E-voting systems only as reliable as the paper trail they produce

Electronic voting machines introduce many problems and, without accompanying paper records, are not as reliable as paper ballots


16 states use e-voting without paper records

Verified Voting Foundation/Rutgers School of Law/Common Cause Education Fund

On Tuesday, like lots of other folks, I’ll be heading to the polls to vote. I live in Massachusetts, where voting is done by paper ballot. You get a ballot on heavy stock paper, indicate your vote by filling in the appropriate ovals with a marker and the ballot gets read and counted by an optical scanner. Every time I vote, I’m taken back to my elementary school days in late 1970s in Pittsburgh: filling out my ballot is just like it was filling out a standardized test form 35 years ago.

Why is that, in a time when I can pay for my morning coffee using my phone, we still use this old school approach to voting? Surely, using a more up-to-date technology would be a better way to go, right?
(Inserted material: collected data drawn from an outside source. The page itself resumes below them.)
With AM05, we obtain for Mg2Sn5S5Se2 in R3m an electronic density of states near the Fermi level (within about 0.4 eV) of 0.068 states/eV per atom.
Calculations on zinc-blende CdS in F-43m (+2% uniaxial strain along [110]) with DFT-HSE06 yield a theoretical minimum vertical band gap of 2.030 eV, a strain energy per atom of 1.654 meV atom⁻¹ and a σ (uniaxial, tension positive) of 1.043 GPa. Experimentally, unstrained CdS (sphalerite, F-43m) has a band gap of 2.42 eV (298 K).
With DFT-HSE06, we obtain for AlGaIn₄N₃As₃ in Cm (at p = 10 GPa) an electronic density of states near the Fermi level (within about 0.4 eV) of 0.096 states/eV per atom.
With rev-vdW-DF2, we obtain for La4SiGeBr4 in P2/m (+2.4% shear strain between [100] and [010]) a strain energy per atom of 1.353 meV atom⁻¹ and a shear stress τ of 0.548 GPa.
With DFT-HSE06, we obtain for Au₄AgBa₂Sb₃ in P4̄m2 a theoretical electronic band gap of 0.00 eV.
With DFT-HSE06, we obtain for AlLaS₃ in R3̄c (-1.5% [11̄00] uniaxial strain) a cell length a of 6.685 Å, a c of 15.54 Å, a density ρ of 4.289 g cm⁻³, an average nearest-neighbor distance ⟨d_NN⟩ of 2.468 Å, a shortest S nearest-neighbour distance of 2.377 Å and a largest S–ligand distance in the first coordination shell of 2.434 Å.
With DFT-r2SCAN, we obtain for Ag2SiS3 in P21/c (+2% uniaxial strain along [010]) a m_e* of 0.26 m₀.
With DFT-HSE06, we obtain for Pt₃ZrSr₂Sb₄ in P4̄m2 an electronic density of states near the Fermi level (within about 0.2 eV) of 0.363 states/eV per atom.
Calculations on TiLa₂MgO₆ in R3̄ with DFT-PBEsol yield a ΔE_f of -3.39 eV/atom.
Calculations on Ti₂N₂O in Cmc2₁ with PBEsol+U yield a harmonic mean of the directional hole effective masses of 2.148 m₀.
Calculations on Sn₂HfGeO₈ in Cmmm with MS1 yield an average volume per atom of 11.6 Å3/atom.
With DFT-r2SCAN, we obtain for A15 AlV₃ (ε_biax = +0.5% in the (001) plane) (remark: doubtful) a strain energy per atom of -0.585 meV atom⁻¹.
With DFT-PBEsol, we obtain for AlIn₂La₆Ge in F222 (remark: without LO-TO splitting) a maximum zone-center phonon frequency (no LO-TO splitting) of 243 cm⁻¹.
Calculations on BiPbRb in P6₃mc (ε_biax = +3% in the (112̄0) plane) with DFT-HSE06 yield a theoretical minimum vertical band gap of 0.518 eV, a strain energy per atom of 7.230 meV atom⁻¹ and a mean in-plane stress σ_∥ (positive = tensile) of 0.899 GPa.
Calculations on As₄Se₂S₃ in C2/c with r²SCAN+D3(BJ) yield an average volume per atom of 25.6 Å3/atom.
With TASK, we obtain for Fe₅Si₇ in I4mm (ε_biax = -1% in the (001) plane) a magnetization M of 0.45 Bohr magnetons per atom.
With PET-OMat-S (machine-learned potential), we obtain for Au₄CoRu₄ in I4/mmm (ε_biax = -3.6% in the (100) plane) an average volume per atom of 15.1 Å3/atom.
With SevenNet-l3i5 (machine-learned potential), we obtain for IrZnBr₆ in R3̄ a polycrystalline shear modulus in the Voigt-Reuss-Hill approximation of 11.36 GPa, an aggregate Young's modulus Y (VRH) of 29.72 GPa, an elastic stiffness coefficient c11 of 37.83 GPa, an elastic stiffness coefficient c12 of 15.12 GPa, an elastic stiffness coefficient c13 of 19.89 GPa and an elastic stiffness coefficient c33 of 51.67 GPa.
With DFT-r2SCAN, we obtain for chalcopyrite InCuTe₂ an average volume per atom of 30.3 Å3/atom. In the lab, InCuTe2 (I-42d) shows a volume of 29.33 Å³/atom (diffraction).
With DFT-r2SCAN, we obtain for ordered NaAlAs₀.₇₅P₀.₂₅ in P1 a ΔE_f of -0.57 eV/atom.
With rev-vdW-DF2, we obtain for LiH₂I in P2₁/m an average volume per atom of 20.2 Å3/atom.
With DFT-r2SCAN, we obtain for GaW₃C₂ in P6₃/mmc (-2.4% (0001) biaxial strain, out-of-plane dimension fixed) an average nearest-neighbor distance ⟨d_NN⟩ of 2.205 Å, a shortest Ga nearest-neighbour distance of 2.718 Å and a largest Ga–ligand distance in the first coordination shell of 2.992 Å.
With MS2, we obtain for TiAl₂O₅ in Pnnm (at p = 5 GPa) a theoretical minimum vertical band gap of 4.194 eV.
With PET-MAD-S 1.6 (machine-learned potential), we obtain for NiAs-type NbS (+3% [11̄00] uniaxial strain, lateral dimensions fixed) a strain energy per atom of 9.834 meV atom⁻¹ and a σ (uniaxial, tension positive) of 6.564 GPa.
With DFT-PBEsol, we obtain for Al₃Co₄W in I4/mmm an average volume per atom of 11.9 Å3/atom.
Calculations on Sn₂AgScSe₄ in P1̄ (P1̄-ordered) with PET-OMat-S (machine-learned potential) yield a B_0 of 41 GPa.
Calculations on SnFe₄Hf₃ in R3̄m with DFT-HSE06 yield a theoretical electronic band gap of 1.45 eV.
With rVV10, we obtain for C₄H₅N₃O₂ in P1 (at p = 3 GPa) (remark: doubtful: it relaxed to a cell whose proportions differ from the given one's by over 8%) an average volume per atom of 8.2 Å3/atom. In the lab, C4H5N3O2 (P1) at ambient pressure shows a volume of 9.69 Å³/atom (105 K, diffraction).
With DFT (LDA), we obtain for CoRu₃Sc₂ in R3̄m a ΔE_f of -0.37 eV/atom.
Calculations on HfBaP₂ in R3̄m with DFT-PBEsol yield an electronic density of states near the Fermi level (within about 0.2 eV) of 0.194 states/eV per atom and a Fermi-surface average of v_F of 5.573 10⁵ m/s.
Calculations on 36H-SiC in P3m1 with r²SCAN+D3(BJ) yield an average volume per atom of 10.2 Å3/atom. In experiments on it, the volume is 10.33 Å³/atom (diffraction).
Calculations on Ga₄SbN₃ in P6₃mc with PET-OMat-S (machine-learned potential) yield an average volume per atom of 15.6 Å3/atom.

Turns out, not necessarily and, in fact, it’s hard to beat a good old paper ballot.

These days, almost all voting in the United States is done via one of two methods: paper ballots that are usually optically scanned (although some hand counting is still done) or Direct Recording Electronic voting (DRE). DRE voting machines are, basically, computers that present the ballot on a screen; voters indicate their choices by either pushing a button or a touchscreen. The vote is processed and counted by the computer and there you go.

DRE voting machines have some obvious problems that paper ballots don’t. First of all, they’re computer systems (hardware), which can break down or malfunction. Secondly, the software involved can have bugs or be hacked. Thirdly, these machines can also be the subjects of man-in-the-middle attacks, which can be used to alter vote counts. Finally, the software is usually proprietary and protected by trade-secret laws, meaning it often can’t be evaluated to ensure it’s working properly.